Vita
Lissette Olivares is a transmedia storyteller and the founder of Sin Kabeza Productions (Headless Productions). She is pursuing a doctoral degree in the History of Consciousness Department at UCSC, and is a graduate of the Whitney Museum Independent Study Program in Critical Studies, Peking University, and Vassar College. She has received the Fulbright, Andrew Mellon, Jacob K. Javits, Jane Dealy Wirsig, McGuire, Hemispheric Institute, and NYU Provost Fellowship for Academic Diversity.
Her interdisciplinary art and research has recently been supported by dOCUMENTA (13), nGbK NanoEthics, A Blade of Grass Foundation, Meinblau Project Room, Les Rencontres Internationales, DRIK Magazine, DONAUFESTIVAL, Haus der Kulturen der Welt, Terreform ONE, Yinchuan Biennale Conference, amongst others. In the fall of 2016, she will be presenting SKP’s posthumanist architecture at the nGbK’s exhibition Animal Lovers.
Decolonial Errans
The research undertaken at the ICI Berlin will explore the agential possibilities of decolonial thinking, specifically in relation to the subjectivities made possible by indigenous notions of ‘personhood’, to be contrasted to the Euro-American ‘human’.
Case studies will turn to contemporary environmental activism that has used ‘personhood’ to legally protect entities that are usually rendered non human in the traditional purview of the law, such as animals, land, and bodies of water.
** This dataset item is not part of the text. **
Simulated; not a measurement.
{"formula": "LiPd5Tl2", "space_group": "I4/mmm", "property": "Bader charges", "method": {"name": "r²SCAN, with Bader's analysis of the density", "program": "our DFT code", "known_error": "In our tests on over 100 crystals, our DFT code's and VASP's mean charges of an element differed by 0.01 e in the median, and by about 0.3 e at most, in perchlorates, where our DFT code's match a calculation with all the electrons."}, "notes": ["Sites are numbered by element in the order of the structure's list, and are given only where an element's atoms differ by 0.05 e or more.", "A Bader charge is not an oxidation state: in a salt it's usually smaller, and in an alloy it also counts how the atoms share the space.", "Our own script averages the atoms' charges, and gives any maximum of the density on a bond between two like atoms of a non-metal or metalloid to those atoms.", "Electrons between the atoms, as in an electride, count as an atom's unless the density has a maximum there.", "The values leave out spin–orbit coupling."], "structure": {"cell": {"a": 5.851, "c": 7.671}, "sites": [["Li", "2a", 0, 0, 0], ["Pd", "2b", 0, 0, 0.5], ["Pd", "8f", 0.25, 0.25, 0.25], ["Tl", "4c", 0, 0.5, 0]], "relaxed_in": "r²SCAN", "starting_structure": "a calculated one from the Alexandria database"}, "values": {"mean_charges_e": {"Li": 0.87, "Pd": -0.29, "Tl": 0.29}, "charges_of_unlike_sites_e": {"Pd1": -0.17, "Pd2": -0.32}, "mean_basin_volumes_Å3": {"Li": 3.4, "Pd": 18.0, "Tl": 19.1}}, "ground_state": {"method": "r²SCAN", "program": "our DFT code", "energy_above_hull_meV_per_atom": 12, "magnetic_order": "none"}, "run_times": {"this_property": ["Our DFT code, r²SCAN single point with Bader charges (8 atoms, 9×9×9 k-mesh): 23 s on 4 vCPUs (Intel Xeon)."]}}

Disenchantment in the (so called) First World
ICI Project 2009
Disenchantment in the (so called) First World grapples with past and current debates about the distinctions between First and Third World positions. Eschewing the totalizing discourses affiliated with these terms, and deviating from the pejorative associations they have historically aroused, “First World” and “Third World” are proposed as necessarily problematic categories that highlight global economic interdependence as well as geopolitical relationships and processes. This curatorial project draws upon the tensions that are exacerbated by globalization and the unequal distribution of resources around the world.
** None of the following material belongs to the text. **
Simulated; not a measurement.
{"formula": "Zr2Ni3Pt3", "space_group": "Pmmm", "property": "plasma frequency and Fermi velocity", "method": {"name": "r²SCAN", "program": "The DFT code and BoltzTraP2 26.3.1", "known_error": "In our tests on 28 metals, its plasma frequencies missed the measured ones by 13% in the median and were mostly too high, most of all in the magnets Fe and FeSn, at 1.7 and 2.6 times the measured."}, "notes": ["BoltzTraP2 interpolated the bands from 5355 irreducible k-points. The sums over the Fermi surface are at 300 K, without spin–orbit coupling. The plasma frequency is Drude's, unscreened. All electrons are taken to have one mean free path λ, which isn't calculated. Correlations that make electrons heavier are left out."], "structure": {"cell": {"a": 3.862, "b": 3.923, "c": 7.75}, "sites": [["Zr", "2q", 0, 0, 0.244], ["Ni", "1b", 0.5, 0, 0], ["Ni", "2t", 0.5, 0.5, 0.246], ["Pt", "1d", 0.5, 0, 0.5], ["Pt", "1e", 0, 0.5, 0], ["Pt", "1g", 0, 0.5, 0.5]], "relaxed_in": "r²SCAN", "starting_structure": "a calculated one from the Alexandria database"}, "values": {"plasma_frequency_eV": 2.22, "rms_fermi_velocity_1e5_m_per_s": 3.17, "resistivity_times_mean_free_path_1e-16_ohm_m2": 49.1, "lowest_plasma_frequency_eV": 1.83, "highest_plasma_frequency_eV": 2.39, "resistivity_times_mean_free_path_along_best_axis_1e-16_ohm_m2": 38.5, "resistivity_times_mean_free_path_along_worst_axis_1e-16_ohm_m2": 74.7}, "ground_state": {"method": "r²SCAN", "program": "dft", "energy_above_hull_meV_per_atom": 35, "magnetic_order": "none"}, "notes_on_the_results": {"notes": ["The plasma frequency is 2.39 eV along c, 2.39 along b and 1.83 along a, with a root mean square of 2.22. On their own k-mesh, these sums have 0.28 states per eV and atom at the Fermi level.", "The resistivity times λ is 38.5 × 10⁻¹⁶ Ω m² along b, 45.9 along c and 74.7 along a, with a harmonic mean of 49.1."]}, "run_times": {"this_property": ["r²SCAN single point with band energies (8 atoms, 392 k-points, bands at 117 k-points): 26 s on 4 vCPUs (AMD EPYC).", "r²SCAN single point with band energies, 13 runs (8 atoms, 392 k-points): from 9 s (bands at 300 k-points) to 21 s (bands at 1,071 k-points) on 16 vCPUs (AMD EPYC), summing to 3.5 min.", "BoltzTraP2, band interpolation and Boltzmann transport, 4 runs (8 atoms, 5 bands): from 6 s (117 irreducible k-points) to 28 s (1,956 irreducible k-points) on 4 vCPUs (AMD EPYC), summing to 57 s.", "BoltzTraP2, band interpolation and Boltzmann transport (8 atoms, 5 bands, 5,355 irreducible k-points): 98 s on 32 vCPUs (AMD EPYC).", "Together these used 1.9 vCPU-hours."]}}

Allowing diverse artists to translate their perspectives on current geopolitical structures through varied mediums, this exhibitions asks: How is “First World” hegemonic privilege reaffirmed, demystified, and problematized through artists’ works? The works selected for this exhibition will rely on the shared codes and perceptions these artists have taken from their experiences and impacts in the (so called) First World.